◆ List of tasks ◆
**a)** Use the page excerpt on the Celebration System to answer these questions.
(i) In what year did Pinterest go through a major visual refresh?
(ii) With whom did the writer partner on visuals?
(iii) From which icon does the Small Confetti originate?
**b)** List the three confetti tiers that the page excerpt on the Celebration System names under "Solution", each with the short description that follows its name in the same heading.

◆ Page excerpt ◆
....................
Celebratory feedback lacked a consistent system. Effects varied in style, intensity, and behavior depending on the surface, and there were no shared rules for when (or how) to use them. That led to:

  • Incoherent experience: celebration effects didn’t feel like they belonged to the same product, and often clashed with the UI and illustration style.
  • High cost: every new celebratory moment became a one-off design + engineering effort, hard to reuse and easy to get wrong across platforms.
  • Uneven functional behavior: in saving flows, the directional confetti cue existed, but it wasn’t standardized across layouts and platforms — making it harder to maintain, scale, and ensure consistent behavior as UI variants evolved.

Product context

In 2024, Pinterest went through a major visual refresh that systematized the UI through tokens and shared foundations (including motion). That refresh improved consistency at the component level, but we still saw fragmentation at the feature level: teams shipped experiences that looked and felt wildly different — from highly custom, character-like icon treatments to raw, collage-style elements and one-off interactions.

As part of Design Innovations — the team responsible for shaping the product’s overall visual direction — my work focused on turning that vision into reusable patterns. The Celebration System was a key piece of that effort: a cross-platform, brand-aligned celebration pattern that replaces one-off effects with a consistent system, alongside broader work across illustration, iconography, shape and color language.

before

My role

Product / Motion Design (system-level):

  • Defined the system structure, interaction intent, and guardrails
  • Built prototypes and prepared spec-ready documentation for implementation
  • Partnered with Bonnie Kate Wolf on visuals (shape + color)
  • Collaborated closely with engineering (incl. debugging platform issues on Mweb)
  • Produced a living doc to support adoption + future iterations

Solution

I created a tiered Celebration System with a clear purpose for each level:

  1. Big Confetti — milestones

Full-screen celebration for rare, high-impact “firsts” and achievements. Used sparingly to preserve emotional impact.

  1. Small Confetti — Save destination cue

Mid-scale confetti used only for saving Pins/Boards. It originates from the Profile icon in the navigation bar to visually indicate where content was saved, reinforcing users’ mental model.

  1. Mini Confetti — subtle emphasis

Lightweight, flexible feedback for low-stakes moments when we want to acknowledge success without adding intensity.

3-tier strip (Mini / Small / Big)

Just enough process

  1. Defined principles and guardrails: based the Celebration System on the motion and animation principles I had previously distilled while working on the Motion System. This ensured confetti followed the same “rules of motion” as the rest of the product – prioritizing clarity of feedback, calibrated intensity, and seamless integration across platforms.
  2. Mapped use cases to tiers: identified which actions deserve a milestone moment vs repeatable feedback vs subtle emphasis.
  3. Designed + documented specs: created “anatomy + flow” documentation for each tier, including platform considerations and integration notes.
  4. Collaborated with engineering: iterated on real implementation constraints (layout variance, clipping, scaling), and partnered closely with engineers on debugging the mweb version – rebuilding the animation from scratch and gradually reintroducing complexity until it matched the intended look while remaining performant and stable.
....................
◆ Record set ◆

Relaxed structures: KGeF3

The outermost plane of K on both faces of a (100) film of KGeF3 was replaced by Na, Rb or Cs. The film has 30 atoms in its cell. They relaxed, at the in-plane lattice that an earlier step gave it.

A (100) film of KGeF3, about 14 Å thick (on the ordered crystal's own axes), relaxed in PBEsol:
30
Lattice="5.5878 0 0 0 7.2351 0 0 0 24.7747" pbc="T T F"
F 1.397 5.562 6.531
K 4.191 4.602 6.716
F 2.906 2.355 7.218
F 5.475 2.355 7.218
Ge 4.191 1.064 7.486
Ge 1.397 6.432 8.163
F 0.081 5.273 8.798
F 2.713 5.273 8.798
F 4.191 1.322 9.315
K 1.397 2.886 9.372
K 4.191 5.925 10.957
F 1.397 7.081 10.964
F 2.888 3.508 11.55
F 5.494 3.508 11.55
Ge 4.191 2.294 12.076
Ge 1.397 0.495 12.699
F 0.094 6.515 13.225
F 2.7 6.515 13.225
F 4.191 2.942 13.811
K 1.397 4.098 13.817
K 4.191 7.137 15.403
F 1.397 1.466 15.46
F 2.874 4.75 15.977
F 5.507 4.75 15.977
Ge 4.191 3.591 16.611
Ge 1.397 1.724 17.289
F 0.112 0.434 17.557
F 2.682 0.434 17.557
K 1.397 5.421 18.059
F 4.191 4.461 18.243

A (100) film of KGeF3, about 14 Å thick (on the ordered crystal's own axes), relaxed in r2SCAN:
30
Lattice="5.5878 0 0 0 7.2351 0 0 0 24.7747" pbc="T T F"
F 1.397 5.512 6.569
K 4.191 4.63 6.694
F 2.915 2.37 7.19
F 5.466 2.37 7.19
Ge 4.191 1.082 7.411
Ge 1.397 6.402 8.176
F 0.089 5.26 8.809
F 2.705 5.26 8.809
F 4.191 1.297 9.231
K 1.397 2.855 9.351
K 4.191 5.944 10.959
F 1.397 7.005 11.018
F 2.897 3.522 11.518
F 5.485 3.522 11.518
Ge 4.191 2.329 12.055
Ge 1.397 0.46 12.719
F 0.103 6.501 13.256
F 2.691 6.501 13.256
F 4.191 3.018 13.757
K 1.397 4.079 13.815
K 4.191 7.169 15.423
F 1.397 1.491 15.544
F 2.883 4.763 15.966
F 5.498 4.763 15.966
Ge 4.191 3.621 16.599
Ge 1.397 1.706 17.364
F 0.122 0.418 17.584
F 2.672 0.418 17.584
K 1.397 5.394 18.081
F 4.191 4.511 18.206

A (100) film of KGeF3, about 14 Å thick (on the ordered crystal's own axes), with Na for the outermost K, relaxed in PBEsol:
30
Lattice="5.5878 0 0 0 7.2351 0 0 0 24.71" pbc="T T F"
F 1.397 5.328 6.449
Na 4.191 4.24 7.179
F 2.925 2.322 7.307
F 5.456 2.322 7.307
Ge 4.191 0.984 7.477
Ge 1.397 6.256 8.007
F 0.064 5.126 8.707
F 2.73 5.126 8.707
F 4.191 1.138 9.325
K 1.397 2.747 9.426
K 4.191 5.924 10.877
F 1.397 7.105 10.889
F 2.89 3.512 11.555
F 5.492 3.512 11.555
Ge 4.191 2.296 12.081
Ge 1.397 0.492 12.629
F 0.096 6.511 13.155
F 2.698 6.511 13.155
F 4.191 2.918 13.822
K 1.397 4.099 13.833
K 4.191 0.042 15.284
F 1.397 1.65 15.385
F 2.857 4.897 16.003
F 5.524 4.897 16.003
Ge 4.191 3.767 16.703
Ge 1.397 1.804 17.233
F 0.131 0.466 17.403
F 2.662 0.466 17.403
Na 1.397 5.783 17.531
F 4.191 4.695 18.261

A (100) film of KGeF3, about 14 Å thick (on the ordered crystal's own axes), with Na for the outermost K, relaxed in r2SCAN:
30
Lattice="5.5878 0 0 0 7.2351 0 0 0 24.71" pbc="T T F"
F 1.397 5.263 6.5
Na 4.191 4.263 7.19
F 2.936 2.351 7.287
F 5.446 2.351 7.287
Ge 4.191 1.015 7.393
Ge 1.397 6.222 8.024
F 0.072 5.112 8.727
F 2.722 5.112 8.727
F 4.191 1.107 9.232
K 1.397 2.705 9.415
K 4.191 5.947 10.875
F 1.397 7.059 10.935
F 2.899 3.531 11.535
F 5.483 3.531 11.535
Ge 4.191 2.33 12.055
Ge 1.397 0.458 12.655
F 0.105 6.492 13.175
F 2.689 6.492 13.175
F 4.191 2.964 13.775
K 1.397 4.076 13.835
K 4.191 0.083 15.295
F 1.397 1.681 15.478
F 2.865 4.912 15.983
F 5.516 4.912 15.983
Ge 4.191 3.801 16.686
Ge 1.397 1.773 17.317
F 0.142 0.438 17.423
F 2.652 0.438 17.423
Na 1.397 5.76 17.52
F 4.191 4.76 18.21

A (100) film of KGeF3, about 14 Å thick (on the ordered crystal's own axes), with Rb for the outermost K, relaxed in PBEsol:
30
Lattice="5.5878 0 0 0 7.2351 0 0 0 24.71" pbc="T T F"
Rb 4.191 4.671 6.478
F 1.397 5.65 6.488
F 2.899 2.329 7.172
F 5.483 2.329 7.172
Ge 4.191 1.056 7.473
Ge 1.397 6.467 8.16
F 0.085 5.289 8.76
F 2.709 5.289 8.76
F 4.191 1.352 9.294
K 1.397 2.911 9.326
K 4.191 5.915 10.927
F 1.397 7.057 10.939
F 2.887 3.509 11.509
F 5.495 3.509 11.509
Ge 4.191 2.298 12.042
Ge 1.397 0.491 12.668
F 0.093 6.515 13.201
F 2.701 6.515 13.201
F 4.191 2.966 13.771
K 1.397 4.108 13.783
F 1.397 1.436 15.416
K 4.191 7.112 15.384
F 2.879 4.734 15.95
F 5.502 4.734 15.95
Ge 4.191 3.557 16.55
Ge 1.397 1.733 17.237
F 0.105 0.46 17.539
F 2.689 0.46 17.539
F 4.191 4.373 18.222
Rb 1.397 5.352 18.232

A (100) film of KGeF3, about 14 Å thick (on the ordered crystal's own axes), with Rb for the outermost K, relaxed in r2SCAN:
30
Lattice="5.5878 0 0 0 7.2351 0 0 0 24.71" pbc="T T F"
Rb 4.191 4.703 6.432
F 1.397 5.626 6.513
F 2.907 2.355 7.141
F 5.475 2.355 7.141
Ge 4.191 1.085 7.398
Ge 1.397 6.448 8.166
F 0.094 5.285 8.758
F 2.7 5.285 8.758
F 4.191 1.343 9.21
K 1.397 2.892 9.303
K 4.191 5.934 10.924
F 1.397 6.97 10.996
F 2.896 3.524 11.475
F 5.486 3.524 11.475
Ge 4.191 2.336 12.023
Ge 1.397 0.452 12.687
F 0.102 6.499 13.235
F 2.692 6.499 13.235
F 4.191 3.053 13.714
K 1.397 4.089 13.786
K 4.191 7.132 15.407
F 1.397 1.445 15.5
F 2.888 4.739 15.952
F 5.494 4.739 15.952
Ge 4.191 3.575 16.544
Ge 1.397 1.703 17.312
F 0.113 0.434 17.569
F 2.681 0.434 17.569
F 4.191 4.397 18.197
Rb 1.397 5.32 18.278

A (100) film of KGeF3, about 14 Å thick (on the ordered crystal's own axes), with Cs for the outermost K, relaxed in PBEsol:
30
Lattice="5.5878 0 0 0 7.2351 0 0 0 24.71" pbc="T T F"
Cs 4.191 4.721 6.207
F 1.397 5.793 6.456
F 2.892 2.316 7.184
F 5.49 2.316 7.184
Ge 4.191 1.056 7.518
Ge 1.397 6.518 8.18
F 0.088 5.312 8.722
F 2.706 5.312 8.722
F 4.191 1.391 9.331
K 1.397 2.957 9.321
K 4.191 5.905 10.915
F 1.397 7.006 10.942
F 2.886 3.516 11.504
F 5.496 3.516 11.504
Ge 4.191 2.312 12.052
Ge 1.397 0.476 12.658
F 0.092 6.507 13.206
F 2.702 6.507 13.206
F 4.191 3.017 13.768
K 1.397 4.118 13.795
F 1.397 1.397 15.379
K 4.191 7.066 15.389
F 2.882 4.711 15.988
F 5.5 4.711 15.988
Ge 4.191 3.505 16.53
Ge 1.397 1.732 17.192
F 0.098 0.473 17.526
F 2.696 0.473 17.526
F 4.191 4.23 18.254
Cs 1.397 5.303 18.503

A (100) film of KGeF3, about 14 Å thick (on the ordered crystal's own axes), with Cs for the outermost K, relaxed in r2SCAN:
30
Lattice="5.5878 0 0 0 7.2351 0 0 0 24.71" pbc="T T F"
Cs 4.191 4.764 6.124
F 1.397 5.816 6.471
F 2.9 2.361 7.155
F 5.482 2.361 7.155
Ge 4.191 1.106 7.455
Ge 1.397 6.523 8.186
F 0.097 5.326 8.705
F 2.697 5.326 8.705
F 4.191 1.414 9.257
K 1.397 2.962 9.297
K 4.191 5.921 10.909
F 1.397 6.892 11.003
F 2.894 3.533 11.466
F 5.487 3.533 11.466
Ge 4.191 2.358 12.038
Ge 1.397 0.43 12.672
F 0.101 6.49 13.244
F 2.693 6.49 13.244
F 4.191 3.131 13.707
K 1.397 4.102 13.801
K 4.191 7.061 15.413
F 1.397 1.374 15.453
F 2.891 4.697 16.005
F 5.491 4.697 16.005
Ge 4.191 3.5 16.524
Ge 1.397 1.682 17.255
F 0.106 0.427 17.555
F 2.688 0.427 17.555
F 4.191 4.208 18.239
Cs 1.397 5.259 18.586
....................
◆ Answers to this exercise ◆
**a)**
(i) 2024
(ii) Bonnie Kate Wolf
(iii) The Profile icon in the navigation bar

**b)**
Big Confetti — milestones
Small Confetti — Save destination cue
Mini Confetti — subtle emphasis